The booklet accompanying this CD is minimalist in style. We read on the back of the box that IDIS stands for Istituto Discografico Italiano, and, in the booklet, that the re-mastering was done in September 2011 by Danilo Prefumo. There is a track-list, but other than that, nothing. So it’s thanks to an earlier, EMI Phoenixa CD, that we learn that all three works were recorded at the Free Trade Hall in Manchester, the Variations in June 1956, the Elegy in December 1956, and the Cello Concerto in May 1957. We also learn that the Variations was recorded by none other than Wilma Cozart and Harold Lawrence, responsible for so many stunning recordings on the Mercury label. The re-mastering on the EMI CD is credited to Michael Dutton, as it also is on an even earlier, PRT CD, coupling the two principal works. The performance of the Cello Concerto has also been issued by Testament, coupled with Navarra’s performance of the Dvor(ák Concerto.
Older collectors will probably remember these performances from their appearance on a Pye LP. I hope they hold them in the same affection as I do. They are splendid performances, and no allowance need be made for the fact that they are more than half a century old. The “Enigma” bristles with energy and passion. I am always ready to forgive Barbirolli his indulgences, but it’s not necessary in this most ardent and impulsive performance. I wish he hadn’t encouraged his woodwind players to distort the rhythm of poor Dorabella’s stuttering little phrase, but this is my only disappointment. André Navarra’s performance of the Cello Concerto, a work particularly close to the conductor’s heart, is magnificent. It’s a matter of taste, perhaps, but when the inevitable comparisons are made between this reading and Barbirolli’s later one with Jacqueline du Pré, Navarra wins for me, a performance all the more moving for its emotional restraint. It is not cold, but the heart is not visible on the sleeve. It is certainly closer in spirit to Elgar’s own recorded performance with Beatrice Harrison (though that performance is altogether too businesslike for my liking.) Only the scherzo, at a fairly deliberate tempo, might disappoint some listeners.

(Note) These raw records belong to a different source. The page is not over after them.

First-principles data

compound	symmetry	theory	reflectance (450 nm) [%]	reflectance (550 nm) [%]	reflectance (633 nm) [%]	reflectance (650 nm) [%]
In₇Rh₄Y₃	C2/m, no. 12	r²SCAN	50	59	60	60
AlZn₄Pt₅	P4/mmm, no. 123	r²SCAN	46	54	59	60
Al₄Au₅Ag	Immm, no. 71	r²SCAN	68	69	67	67
Mg₉Si₅	R-3c, no. 167	r²SCAN	66	62	61	61
AuPd₃Te₈	C2/m, no. 12	r2SCAN+rVV10	75	80	81	81
GaAgCaSr	F-43m, no. 216	r²SCAN	53	47	42	43
AuPt₅Ca₆	Immm, no. 71	r²SCAN	60	71	75	75
Ga₉MgY₂	P4/mmm, no. 123	r²SCAN	77	76	76	76
Os₃PuB₂	P6/mmm, no. 191	r²SCAN	44	44	52	53
SrNiSi	Pnma	r²SCAN	38	44	46	46
Mg2Au4Sn	C2/m	r²SCAN	77	78	78	78
PtEuH₆	R-3m, no. 166	r²SCAN	17	16	14	14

Unfortunately, there are some problems. The first one is very near the start. “Enigma” was recorded in stereo, but for some reason, in this Italian transfer, the opening is in mono, reverting to stereo only at the beginning of the first variation. Since this variation follows without a break what actually happens is that the first violins, holding a B natural over the bar-line, suddenly shoot off to the left in mid-note, a most disconcerting effect. For the rest the re-mastering seems to have been expertly done, but are those very few traces of distortion in louder passages slightly more pronounced in the IDIS disc than in either of Michael Dutton’s (which may be one and the same for all I know)? The Cello Concerto seems only to have been recorded in mono, but that should certainly not discourage you. What has not been well managed are the breaks between movements. The Cello Concerto follows only four seconds after the triumphant close of “Enigma”, so you need to programme the player or be very nimble on your feet if you don’t want any spillage. Almost worse than this is the virtual absence of any pause at all between the scherzo of the Concerto and the sublime slow movement. You really do need a few moments of preparation here. The disc ends with the touching, short Elegy – a good idea in programme terms – but the three second gap is sadly inadequate.
The PRT issue – with, remarkably, an even less informative booklet than the current issue – is very hard to find now. With a bit of searching you can locate copies of the EMI issue. It really is worth it, as the disc has been better managed than this one, and includes a superb performance of the Introduction and Allegro for Strings, recorded the day after the Elegy.